### ASSIGNMENT
Write out every line below with no difference at all.

### THE DATA
· · · ·

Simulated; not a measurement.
{"formula": "Ba2BiAs2", "space_group": "Cmmm", "property": "plasma frequency and Fermi velocity", "method": {"name": "r²SCAN+rVV10", "program": "The DFT code and BoltzTraP2 26.3.1", "known_error": "In our tests on 28 metals, its plasma frequencies missed the measured ones by 13% in the median and were mostly too high, most of all in the magnets Fe and FeSn, at 1.7 and 2.6 times the measured."}, "notes": ["BoltzTraP2 interpolated the bands from 228 irreducible k-points. The sums over the Fermi surface are at 300 K, without spin–orbit coupling. The plasma frequency is Drude's, unscreened. All electrons are taken to have one mean free path λ, which isn't calculated. Correlations that make electrons heavier are left out."], "caution": "The crystal's structure or ground state is in some doubt; see the notes after the results.", "structure": {"cell": {"a": 4.724, "b": 14.664, "c": 4.604}, "sites": [["Ba", "4i", 0, 0.1285, 0], ["Bi", "2c", 0.5, 0, 0.5], ["As", "4j", 0, 0.2904, 0.5]], "relaxed_in": "r²SCAN+rVV10", "starting_structure": "a calculated one from the Alexandria database"}, "values": {"plasma_frequency_eV": 3.22, "rms_fermi_velocity_1e5_m_per_s": 6.02, "resistivity_times_mean_free_path_1e-16_ohm_m2": 31.3, "lowest_plasma_frequency_eV": 2.76, "highest_plasma_frequency_eV": 3.88, "resistivity_times_mean_free_path_along_best_axis_1e-16_ohm_m2": 24.8, "resistivity_times_mean_free_path_along_worst_axis_1e-16_ohm_m2": 37.3}, "ground_state": {"method": "r²SCAN+rVV10", "program": "dft", "energy_above_hull_meV_per_atom": 57, "magnetic_order": "none"}, "notes_on_the_results": {"notes": ["The plasma frequency is 3.88 eV along a, 2.92 along c and 2.76 along b, with a root mean square of 3.22. On their own k-mesh, these sums have 0.35 states per eV and atom at the Fermi level.", "The resistivity times λ is 24.8 × 10⁻¹⁶ Ω m² along a, 34.9 along c and 37.3 along b, with a harmonic mean of 31.3.", "The remaining notes are on the crystal's structure and ground state.", "Another structure of this formula, one built by analogy with a form of Ba₂BiSb₂, in space group Immm, lies 30 meV per atom below the crystal.", "Spin–orbit coupling takes the ground state's density of states at the Fermi level from 0.35 to 0.24 per eV per atom."]}, "run_times": {"this_property": ["r²SCAN+rVV10 single point with band energies (5 atoms, 270 k-points, bands at 99 k-points): 13 s on 4 vCPUs (Intel Xeon).", "r²SCAN+rVV10 single point with band energies, 2 runs (5 atoms, 270 k-points): 10 s (bands at 228 k-points) and 10 s (bands at 320 k-points) on 16 vCPUs (Intel Xeon).", "BoltzTraP2, band interpolation and Boltzmann transport, 2 runs (5 atoms, 3 bands): 7 s (99 irreducible k-points) and 7 s (228 irreducible k-points) on 4 vCPUs (AMD EPYC).", "Together these used 7.1 vCPU-minutes."]}}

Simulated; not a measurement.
{"formula": "K3Sc3US8", "space_group": "R-3m", "property": "band gap", "method": {"name": "HSE06, without phonons or spin–orbit coupling", "program": "dft", "known_error": "We have no test on such magnets, and in our tests on four magnetic dioxides of actinides HSE06 missed the measured gap by 0.3 eV on average."}, "notes": ["Whether the gap is direct is judged in the zone of the magnetic cell, which is twice as large as the crystal's primitive cell and folds its bands.", "Spin–orbit coupling, which is left out, splits a partly filled f shell, and may change this gap markedly.", "The remaining notes are on the crystal's structure and ground state.", "A partly filled 5f shell has several states in r²SCAN, and a calculation can end in one that is up to 0.1 eV per atom above the lowest, with another gap and another ranking of the magnetic orders.", "The ground state's moments on uranium are the spins alone, without the orbital moments that spin–orbit coupling brings. The real moments on uranium, and their order, may be quite different, or they may vanish.", "r²SCAN puts the filled 5f levels of uranium too high and the empty ones too low, so the real gap may be much wider than r²SCAN's.", "r²SCAN+rVV10 can choose the wrong magnetic order, or give one to a crystal that really has none."], "caution": "The crystal's structure or ground state is in some doubt; see the notes after the results.", "values": {"band_gap_eV": 2.39, "gap_type": "direct", "least_direct_gap_eV": 2.39, "band_gap_with_spin_orbit_eV": null}, "structure": {"cell": {"a": 7.664, "c": 21.927}, "sites": [["K", "9d", 0.5, 0, 0.5], ["Sc", "9e", 0.5, 0, 0], ["U", "3a", 0, 0, 0], ["S", "6c", 0, 0, 0.2693], ["S", "18h", 0.161, 0.839, 0.6014]], "relaxed_in": "r²SCAN+rVV10", "starting_structure": "a calculated one from the Alexandria database"}, "ground_state": {"method": "r²SCAN+rVV10", "program": "dft", "energy_above_hull_meV_per_atom": 13, "band_gap_eV": 0.82, "band_gap_with_spin_orbit_eV": 0.72, "magnetic_order": "antiferromagnetic"}, "notes_on_the_results": {"notes": ["HSE06 with spin–orbit coupling isn't set up here for magnets. The change that the coupling makes in r²SCAN+rVV10 would leave a gap of 2.29 eV, but what it does to this partly filled shell there needn't hold in HSE06.", "The remaining notes are on the crystal's structure and ground state.", "A distortion to a lower symmetry strains the crystal by up to 0.3%, which is averaged out in the structure that is given."]}, "run_times": {"this_property": ["HSE06 single point with band energies, 2 runs (30 atoms, 12 k-points, bands at 7 k-points, spin-polarised): 36 to 56 min each on 32 vCPUs (Intel Xeon).", "PBEsol+U single point, 2 runs (30 atoms, 4 k-points, spin-polarised): 31 s to 14 min each on 4 vCPUs (Intel Xeon).", "PBEsol+U search for the lowest filling of the orbitals (30 atoms, 4 k-points, spin-polarised, light settings): 13 min on 4 vCPUs (Intel Xeon).", "Together these used 51 vCPU-hours."]}}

· · · ·

### WRITTEN SOLUTION
Simulated; not a measurement.
{"formula": "Ba2BiAs2", "space_group": "Cmmm", "property": "plasma frequency and Fermi velocity", "method": {"name": "r²SCAN+rVV10", "program": "The DFT code and BoltzTraP2 26.3.1", "known_error": "In our tests on 28 metals, its plasma frequencies missed the measured ones by 13% in the median and were mostly too high, most of all in the magnets Fe and FeSn, at 1.7 and 2.6 times the measured."}, "notes": ["BoltzTraP2 interpolated the bands from 228 irreducible k-points. The sums over the Fermi surface are at 300 K, without spin–orbit coupling. The plasma frequency is Drude's, unscreened. All electrons are taken to have one mean free path λ, which isn't calculated. Correlations that make electrons heavier are left out."], "caution": "The crystal's structure or ground state is in some doubt; see the notes after the results.", "structure": {"cell": {"a": 4.724, "b": 14.664, "c": 4.604}, "sites": [["Ba", "4i", 0, 0.1285, 0], ["Bi", "2c", 0.5, 0, 0.5], ["As", "4j", 0, 0.2904, 0.5]], "relaxed_in": "r²SCAN+rVV10", "starting_structure": "a calculated one from the Alexandria database"}, "values": {"plasma_frequency_eV": 3.22, "rms_fermi_velocity_1e5_m_per_s": 6.02, "resistivity_times_mean_free_path_1e-16_ohm_m2": 31.3, "lowest_plasma_frequency_eV": 2.76, "highest_plasma_frequency_eV": 3.88, "resistivity_times_mean_free_path_along_best_axis_1e-16_ohm_m2": 24.8, "resistivity_times_mean_free_path_along_worst_axis_1e-16_ohm_m2": 37.3}, "ground_state": {"method": "r²SCAN+rVV10", "program": "dft", "energy_above_hull_meV_per_atom": 57, "magnetic_order": "none"}, "notes_on_the_results": {"notes": ["The plasma frequency is 3.88 eV along a, 2.92 along c and 2.76 along b, with a root mean square of 3.22. On their own k-mesh, these sums have 0.35 states per eV and atom at the Fermi level.", "The resistivity times λ is 24.8 × 10⁻¹⁶ Ω m² along a, 34.9 along c and 37.3 along b, with a harmonic mean of 31.3.", "The remaining notes are on the crystal's structure and ground state.", "Another structure of this formula, one built by analogy with a form of Ba₂BiSb₂, in space group Immm, lies 30 meV per atom below the crystal.", "Spin–orbit coupling takes the ground state's density of states at the Fermi level from 0.35 to 0.24 per eV per atom."]}, "run_times": {"this_property": ["r²SCAN+rVV10 single point with band energies (5 atoms, 270 k-points, bands at 99 k-points): 13 s on 4 vCPUs (Intel Xeon).", "r²SCAN+rVV10 single point with band energies, 2 runs (5 atoms, 270 k-points): 10 s (bands at 228 k-points) and 10 s (bands at 320 k-points) on 16 vCPUs (Intel Xeon).", "BoltzTraP2, band interpolation and Boltzmann transport, 2 runs (5 atoms, 3 bands): 7 s (99 irreducible k-points) and 7 s (228 irreducible k-points) on 4 vCPUs (AMD EPYC).", "Together these used 7.1 vCPU-minutes."]}}

Simulated; not a measurement.
{"formula": "K3Sc3US8", "space_group": "R-3m", "property": "band gap", "method": {"name": "HSE06, without phonons or spin–orbit coupling", "program": "dft", "known_error": "We have no test on such magnets, and in our tests on four magnetic dioxides of actinides HSE06 missed the measured gap by 0.3 eV on average."}, "notes": ["Whether the gap is direct is judged in the zone of the magnetic cell, which is twice as large as the crystal's primitive cell and folds its bands.", "Spin–orbit coupling, which is left out, splits a partly filled f shell, and may change this gap markedly.", "The remaining notes are on the crystal's structure and ground state.", "A partly filled 5f shell has several states in r²SCAN, and a calculation can end in one that is up to 0.1 eV per atom above the lowest, with another gap and another ranking of the magnetic orders.", "The ground state's moments on uranium are the spins alone, without the orbital moments that spin–orbit coupling brings. The real moments on uranium, and their order, may be quite different, or they may vanish.", "r²SCAN puts the filled 5f levels of uranium too high and the empty ones too low, so the real gap may be much wider than r²SCAN's.", "r²SCAN+rVV10 can choose the wrong magnetic order, or give one to a crystal that really has none."], "caution": "The crystal's structure or ground state is in some doubt; see the notes after the results.", "values": {"band_gap_eV": 2.39, "gap_type": "direct", "least_direct_gap_eV": 2.39, "band_gap_with_spin_orbit_eV": null}, "structure": {"cell": {"a": 7.664, "c": 21.927}, "sites": [["K", "9d", 0.5, 0, 0.5], ["Sc", "9e", 0.5, 0, 0], ["U", "3a", 0, 0, 0], ["S", "6c", 0, 0, 0.2693], ["S", "18h", 0.161, 0.839, 0.6014]], "relaxed_in": "r²SCAN+rVV10", "starting_structure": "a calculated one from the Alexandria database"}, "ground_state": {"method": "r²SCAN+rVV10", "program": "dft", "energy_above_hull_meV_per_atom": 13, "band_gap_eV": 0.82, "band_gap_with_spin_orbit_eV": 0.72, "magnetic_order": "antiferromagnetic"}, "notes_on_the_results": {"notes": ["HSE06 with spin–orbit coupling isn't set up here for magnets. The change that the coupling makes in r²SCAN+rVV10 would leave a gap of 2.29 eV, but what it does to this partly filled shell there needn't hold in HSE06.", "The remaining notes are on the crystal's structure and ground state.", "A distortion to a lower symmetry strains the crystal by up to 0.3%, which is averaged out in the structure that is given."]}, "run_times": {"this_property": ["HSE06 single point with band energies, 2 runs (30 atoms, 12 k-points, bands at 7 k-points, spin-polarised): 36 to 56 min each on 32 vCPUs (Intel Xeon).", "PBEsol+U single point, 2 runs (30 atoms, 4 k-points, spin-polarised): 31 s to 14 min each on 4 vCPUs (Intel Xeon).", "PBEsol+U search for the lowest filling of the orbitals (30 atoms, 4 k-points, spin-polarised, light settings): 13 min on 4 vCPUs (Intel Xeon).", "Together these used 51 vCPU-hours."]}}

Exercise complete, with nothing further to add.